Baseline comparisons

Compare sparse dominant-feature transitions with Gaussian HMM and PCA plus K-means regime labels.

Outputs / Artifacts

Files generated by the pipeline

Generated artifacts are intentionally left out of the repository except for the empty results/ placeholder. Running the scripts locally populates the directory.

Processed data

data/processed/window_data.pt, split tensors, price panels, returns, and external indicator panels.

Model artifacts

Autoencoder checkpoints, dense embeddings, sparse checkpoints, dictionary weights, and sparse outputs.

Interpretability tables

Feature activations, feature-indicator correlations, heuristic labels, event heatmaps, and summary JSON files.

Figures and sanity checks

Training curves, UMAP views, feature heatmaps, baseline summaries, ablation tables, and equity-curve plots.

Limitations

Honest caveats

The project is best read as an exploratory interpretability study.
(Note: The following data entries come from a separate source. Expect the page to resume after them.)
Calculated properties

HSE06 predicts that InCsBr3 in I4/m has a theoretical minimum vertical gap between the valence and conduction bands of 1.96 eV.
HSE06 gives Al2MgO4 in R3m a theoretical minimum vertical gap between the valence and conduction bands of 6.53 eV, a mass per unit volume of 3.61 g/cm3 and a signed distance to the hull of all other phases (positive above) of 53 meV/atom. Measurements on Al2MgO4 (spinel, Fd-3m) find a density of 3.58 g/cm³.
PBE0 gives Bi3Ba4F17 in R-3 a theoretical minimum vertical gap between the valence and conduction bands of 7.33 eV, a mass per unit volume of 6.56 g/cm3 and a signed distance to the hull of all other phases (positive above) of 7 meV/atom.
HSE06 predicts that PbCaSr in P4/nmm has a theoretical minimum vertical gap between the valence and conduction bands of 1.06 eV.
r2SCAN+rVV10 gives PtLaSb in F-43m a theoretical minimum vertical gap between the valence and conduction bands of 0.40 eV.
HSE06 gives CdHgAsI in P2/m a theoretical minimum vertical gap between the valence and conduction bands of 2.09 eV.
HSE06 predicts that SnLi2N2 in P-3m1 has a theoretical minimum vertical gap between the valence and conduction bands of 3.57 eV, a mass per unit volume of 5.41 g/cm3 and a signed distance to the hull of all other phases (positive above) of -9 meV/atom.
r²SCAN gives AgMn(SeO3)2 in P-1 a theoretical minimum vertical gap between the valence and conduction bands of 1.30 eV.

It is not a claim that sparse autoencoders discover durable trading signals.

Data dependence

The pipeline depends on Yahoo Finance availability, symbol coverage, and adjusted-price consistency through yfinance.

Heuristic labels

Feature labels come from correlations with selected indicators, so they are useful prompts for inspection rather than verified economic definitions.

Simple baselines

HMM and K-means comparisons are intentionally lightweight and not heavily tuned.

Backtest scope

The backtest is a sanity check with simplifying assumptions, not a production trading strategy or alpha claim.

How to Reproduce

Run the full local pipeline

The scripts are command-line friendly and use config.yaml for the main experimental settings.

python -m venv .venv
source .venv/bin/activate
pip install -r requirements.txt

python data/download.py --config config.yaml
python train/train_ae.py --config config.yaml
python train/train_sparse.py --config config.yaml
python analysis/interpretability.py --config config.yaml
python analysis/baselines.py --config config.yaml
python analysis/backtest.py --config config.yaml
python analysis/ablation.py --config config.yaml

The generated backtest metrics should be interpreted as a downstream plausibility check. They are not evidence of a deployable trading system.